MSCI's broadest index of Asia-Pacific shares outside Japan fell 0.5 percent, adding the previous session's 1.3 percent decline following the Chinese factory activity report.

As the yen strengthened sharply against the dollar overnight, Japan's Nikkei benchmark dropped 1.5 percent in relatively active trade after earlier touching a one-month low.
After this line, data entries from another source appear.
Simulation summary

Task: estimate the transition-state theory on ωB97M-V//r2SCAN+rVV10 result for the reaction [C2H2N3]* + MoO2Cl2 → Cl* + [C2H2N3]MoO2Cl at a full inhibitor layer of 1,2,4-triazole (bound by triazole + NH2* → C2H2N3* + NH3; 3.4 per nm²), less one molecule per cell, on amorphous Si$_3$N$_4$ surface with 4.3 NH$_2$ nm⁻² and 4.3 NH nm⁻² (A = 1.16 nm², P = 10 Pa) (remark: not checked against measurements; its edge-sharing tetrahedra may be unusually reactive; one patch of a glass that a learned potential made; the slab has a lower form; with estimated vibrations).
Answer: log10(k/s⁻¹) from the adsorbed state at 400 °C -9.2

Q: What does r2SCAN with HSE06 band edges give for a Ge-on-Mg substitution in magnesia (Fm$\bar{3}$m, no. 225) (chemical potentials referenced to the elemental phases) (remark: not checked against measurements)?
A: The formation energy with the Fermi level at midgap is 4.43 eV and the favored charge state for the Fermi level at the gap center is 2 e.

Q: What does RPBE//rev-vdW-DF2 give for the fragmentation of adsorbed Ta(C$_2$H$_5$)I$_4$ into TaI$_4$ and C$_2$H$_5$ adspecies on Al-terminated Al$_3$Ta(110)?
A: The forward barrier E$_a$,fwd, referenced to the adsorbed reactant is 0.23 eV.

Task: estimate the ωB97M-V//ωB97X-D3(BJ) result for the gas-phase dissociation Al(CH2Ph)Cl2 → Al(CH2Ph)Cl + Cl (remark: not checked against measurements).
Answer: BDE(0 K) 5.14 eV

Task: estimate the LDA on r2SCAN+rVV10 geometries result for a freestanding (100)-oriented tetragonal HfO$_2$ (P42/nmc) thin film with a thickness of 8 cation layers (clean surfaces, biaxial strain ε = -3%, indices of the 3.6 × 3.6 × 5.2 Å bulk cell) (remark: not checked against measurements; the film left that phase as it relaxed, and what it became depends on the search).
Answer: (E$_{slab}$ − N·E$_{bulk}$)/(2A), with E$_{bulk}$ at the same strain as the slab 1.648 J m-2, E − E$_{bulk}$(monoclinic P21/c, unstrained) 581.4 meV per cation and abs. face-to-face vacuum-level offset 0.00 eV

Q: What does r2SCAN+rVV10 give for bis(ethylcyclopentadienyl)ruthenium adsorbed on a full inhibitor layer of butylphosphonic acid (bound by BuPO3H2 → PC4H10O3* + ½ H2; 5.9 per nm²), less one molecule per cell, on Mo(110) (clean surface) (surface cell area 1.54 nm²) (remark: the reference layer relaxed to a lower form)?
A: The minimum C(molecule)–H(inhibitor) distance is 2.49 Å, the vertical distance of the precursor's Ru above the undisturbed layer's highest heavy atom is 2.7 Å and the Bader net charge of the adsorbate is 0.01 e.

Task: estimate the PBE0-D4//rev-vdW-DF2 result for solid Ga(C14H26N3)(Me)2 (C14H26N3 has SMILES CC(C)(C)NCc1ccc(CNC(C)(C)C)[n-]1) (hypothetical molecular crystal isostructural with its aluminum counterpart, space group P$\bar{1}$, 2 formula units per primitive cell) (remark: the same calculation in rev-vdW-DF2 missed its lab check on differences between like compounds).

The loss added to Thursday's 0.8 percent decline.

“Sentiment was already poor because of the poor US jobs data released early this month, and it was exacerbated by the Chinese figures,” said Naoki Kamiyama, head of Japan equity strategy at Bank Of America Merrill Lynch in Tokyo.

A decline in the flash Markit/HSBC Purchasing Managers' Index for China, the world's second-largest economy, reinforced concerns about global growth, especially in commodity-sensitive emerging markets.

“As capital costs rise and investment slows, commodity prices should come under pressure, boding poorly for economies linked to China's old growth model,” Morgan Stanley analysts wrote in a note.

Emerging currencies were battered overnight, with the Turkish lira hitting a record low against the dollar, the South African rand slumping to a 5-1/2 year trough and the Russian rouble falling to its weakest in nearly five years.

On top of that the Federal Reserve is expected to continue to dial back its bond purchases when it meets next week after US jobless claims data reflected an acceptable, if underwhelming, pace of job growth - heaping more pressure on emerging country currencies.

The Indonesian rupiah fell 0.2 percent to 12,180 per dollar, touching a two-week low on Friday morning, while Jakarta shares shed 1.2 percent.

The dollar stabilised against the euro, Swiss franc and the yen after taking a beating in the previous session.

The greenback was up 0.1 percent against a basket of major currencies, having fallen 0.9 percent, marking its worst one-day decline in three months and hitting a three-week trough.

The euro was a tad softer at $1.3686, though it remained near a more than one-week high of $1.3699. The single currency climbed 1.1 percent on Thursday, its biggest single-day gain since mid-September, on the back of mostly encouraging business surveys from the euro zone's private sector.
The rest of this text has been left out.